**WHAT IS REQUIRED**
Write out the whole listing, matching it exactly.

**SUPPLIED MATERIAL**
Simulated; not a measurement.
{"formula": "La6FeSn2", "space_group": "Fm-3m", "property": "Mössbauer parameters", "of": {"nucleus": "57Fe"}, "method": {"name": "r²SCAN", "program": "dft", "known_error": "In our tests its isomer shifts missed 37 measured ones by 0.07 mm/s on average, and its splittings were typically a quarter off, but far more in FeSi, FeP and FeSe and where d orbitals are nearly degenerate."}, "notes": ["The parameters are for atoms at rest. Velocities are for the γ ray of 14.41 keV.", "The isomer shift is against α-iron, at room temperature, from the density at the nucleus by a straight line that is fitted to the measured shifts of 37 sites.", "The values leave out spin–orbit coupling.", "The remaining notes are on the crystal's structure and ground state.", "r²SCAN puts the magnetic metals Cr, Fe and Co too low in energy beside many of their compounds, so one that has been made can seem unstable, most of all where that element is among its competing phases."], "structure": {"cell": {"a": 10.358}, "sites": [["La", "24e", 0.2511, 0, 0], ["Fe", "4a", 0, 0, 0], ["Sn", "8c", 0.25, 0.25, 0.25]], "relaxed_in": "r²SCAN", "starting_structure": "a calculated one from the Alexandria database"}, "values": {"sites": {"Fe": {"isomer_shift_mm_per_s": -0.66, "quadrupole_splitting_mm_per_s": 0}}}, "ground_state": {"method": "r²SCAN", "program": "dft", "energy_above_hull_meV_per_atom": 30, "magnetic_order": "none"}, "notes_on_the_results": {"notes": ["By Löwdin's projections, Fe's d orbitals hold 7.01 electrons. These counts move charge from anions to cations, so they compare only between sites with like neighbours, and to about 0.03 electron."]}, "run_times": {"this_property": ["r²SCAN single point with electric field gradients, 2 runs (9 atoms): 25 s (9×9×9 k-mesh) and 33 s (11×11×11 k-mesh) on 4 vCPUs (AMD EPYC).", "r²SCAN single point (9 atoms, 7×7×7 k-mesh): 17 s on 4 vCPUs (AMD EPYC).", "Together these used 5.0 vCPU-minutes."]}}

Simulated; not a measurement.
{"formula": "TiVAg", "space_group": "I4/mmm", "property": "plasma frequency and Fermi velocity", "method": {"name": "r²SCAN", "program": "The DFT code and BoltzTraP2 26.3.1", "known_error": "In our tests on 28 metals, its plasma frequencies missed the measured ones by 13% in the median and were mostly too high, most of all in the magnets Fe and FeSn, at 1.7 and 2.6 times the measured."}, "notes": ["BoltzTraP2 interpolated the bands from 198 irreducible k-points. The sums over the Fermi surface are at 300 K, without spin–orbit coupling. The plasma frequency is Drude's, unscreened. All electrons are taken to have one mean free path λ, which isn't calculated. Correlations that make electrons heavier are left out."], "values": {"plasma_frequency_eV": 3.75, "rms_fermi_velocity_1e5_m_per_s": 3.28, "resistivity_times_mean_free_path_1e-16_ohm_m2": 12.5, "lowest_plasma_frequency_eV": 3.4, "highest_plasma_frequency_eV": 3.91, "resistivity_times_mean_free_path_along_best_axis_1e-16_ohm_m2": 11.1, "resistivity_times_mean_free_path_along_worst_axis_1e-16_ohm_m2": 16.5}, "structure": {"cell": {"a": 2.969, "c": 22.757}, "sites": [["Ti", "4e", 0, 0, 0.1471], ["V", "4e", 0, 0, 0.2807], ["Ag", "4e", 0, 0, 0.4404]], "relaxed_in": "r²SCAN", "starting_structure": "a calculated one from the Alexandria database"}, "ground_state": {"method": "r²SCAN", "program": "dft", "energy_above_hull_meV_per_atom": 111, "magnetic_order": "none"}, "notes_on_the_results": {"notes": ["The plasma frequency is 3.91 eV in the ab plane and 3.40 along c, with a root mean square of 3.75. On their own k-mesh, these sums have 0.84 states per eV and atom at the Fermi level.", "The resistivity times λ is 11.1 × 10⁻¹⁶ Ω m² in the ab plane and 16.5 along c, with a harmonic mean of 12.5."]}, "run_times": {"this_property": ["r²SCAN single point with band energies, 3 runs (6 atoms, 484 k-points): from 10 s (bands at 92 k-points) to 16 s (bands at 320 k-points) on 4 vCPUs (AMD EPYC), summing to 40 s.", "BoltzTraP2, band interpolation and Boltzmann transport, 2 runs (6 atoms, 5 bands): 3 s (92 irreducible k-points) and 3 s (198 irreducible k-points) on 4 vCPUs (AMD EPYC).", "Together these used 3.1 vCPU-minutes."]}}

**WRITTEN ANSWER**
Simulated; not a measurement.
{"formula": "La6FeSn2", "space_group": "Fm-3m", "property": "Mössbauer parameters", "of": {"nucleus": "57Fe"}, "method": {"name": "r²SCAN", "program": "dft", "known_error": "In our tests its isomer shifts missed 37 measured ones by 0.07 mm/s on average, and its splittings were typically a quarter off, but far more in FeSi, FeP and FeSe and where d orbitals are nearly degenerate."}, "notes": ["The parameters are for atoms at rest. Velocities are for the γ ray of 14.41 keV.", "The isomer shift is against α-iron, at room temperature, from the density at the nucleus by a straight line that is fitted to the measured shifts of 37 sites.", "The values leave out spin–orbit coupling.", "The remaining notes are on the crystal's structure and ground state.", "r²SCAN puts the magnetic metals Cr, Fe and Co too low in energy beside many of their compounds, so one that has been made can seem unstable, most of all where that element is among its competing phases."], "structure": {"cell": {"a": 10.358}, "sites": [["La", "24e", 0.2511, 0, 0], ["Fe", "4a", 0, 0, 0], ["Sn", "8c", 0.25, 0.25, 0.25]], "relaxed_in": "r²SCAN", "starting_structure": "a calculated one from the Alexandria database"}, "values": {"sites": {"Fe": {"isomer_shift_mm_per_s": -0.66, "quadrupole_splitting_mm_per_s": 0}}}, "ground_state": {"method": "r²SCAN", "program": "dft", "energy_above_hull_meV_per_atom": 30, "magnetic_order": "none"}, "notes_on_the_results": {"notes": ["By Löwdin's projections, Fe's d orbitals hold 7.01 electrons. These counts move charge from anions to cations, so they compare only between sites with like neighbours, and to about 0.03 electron."]}, "run_times": {"this_property": ["r²SCAN single point with electric field gradients, 2 runs (9 atoms): 25 s (9×9×9 k-mesh) and 33 s (11×11×11 k-mesh) on 4 vCPUs (AMD EPYC).", "r²SCAN single point (9 atoms, 7×7×7 k-mesh): 17 s on 4 vCPUs (AMD EPYC).", "Together these used 5.0 vCPU-minutes."]}}

Simulated; not a measurement.
{"formula": "TiVAg", "space_group": "I4/mmm", "property": "plasma frequency and Fermi velocity", "method": {"name": "r²SCAN", "program": "The DFT code and BoltzTraP2 26.3.1", "known_error": "In our tests on 28 metals, its plasma frequencies missed the measured ones by 13% in the median and were mostly too high, most of all in the magnets Fe and FeSn, at 1.7 and 2.6 times the measured."}, "notes": ["BoltzTraP2 interpolated the bands from 198 irreducible k-points. The sums over the Fermi surface are at 300 K, without spin–orbit coupling. The plasma frequency is Drude's, unscreened. All electrons are taken to have one mean free path λ, which isn't calculated. Correlations that make electrons heavier are left out."], "values": {"plasma_frequency_eV": 3.75, "rms_fermi_velocity_1e5_m_per_s": 3.28, "resistivity_times_mean_free_path_1e-16_ohm_m2": 12.5, "lowest_plasma_frequency_eV": 3.4, "highest_plasma_frequency_eV": 3.91, "resistivity_times_mean_free_path_along_best_axis_1e-16_ohm_m2": 11.1, "resistivity_times_mean_free_path_along_worst_axis_1e-16_ohm_m2": 16.5}, "structure": {"cell": {"a": 2.969, "c": 22.757}, "sites": [["Ti", "4e", 0, 0, 0.1471], ["V", "4e", 0, 0, 0.2807], ["Ag", "4e", 0, 0, 0.4404]], "relaxed_in": "r²SCAN", "starting_structure": "a calculated one from the Alexandria database"}, "ground_state": {"method": "r²SCAN", "program": "dft", "energy_above_hull_meV_per_atom": 111, "magnetic_order": "none"}, "notes_on_the_results": {"notes": ["The plasma frequency is 3.91 eV in the ab plane and 3.40 along c, with a root mean square of 3.75. On their own k-mesh, these sums have 0.84 states per eV and atom at the Fermi level.", "The resistivity times λ is 11.1 × 10⁻¹⁶ Ω m² in the ab plane and 16.5 along c, with a harmonic mean of 12.5."]}, "run_times": {"this_property": ["r²SCAN single point with band energies, 3 runs (6 atoms, 484 k-points): from 10 s (bands at 92 k-points) to 16 s (bands at 320 k-points) on 4 vCPUs (AMD EPYC), summing to 40 s.", "BoltzTraP2, band interpolation and Boltzmann transport, 2 runs (6 atoms, 5 bands): 3 s (92 irreducible k-points) and 3 s (198 irreducible k-points) on 4 vCPUs (AMD EPYC).", "Together these used 3.1 vCPU-minutes."]}}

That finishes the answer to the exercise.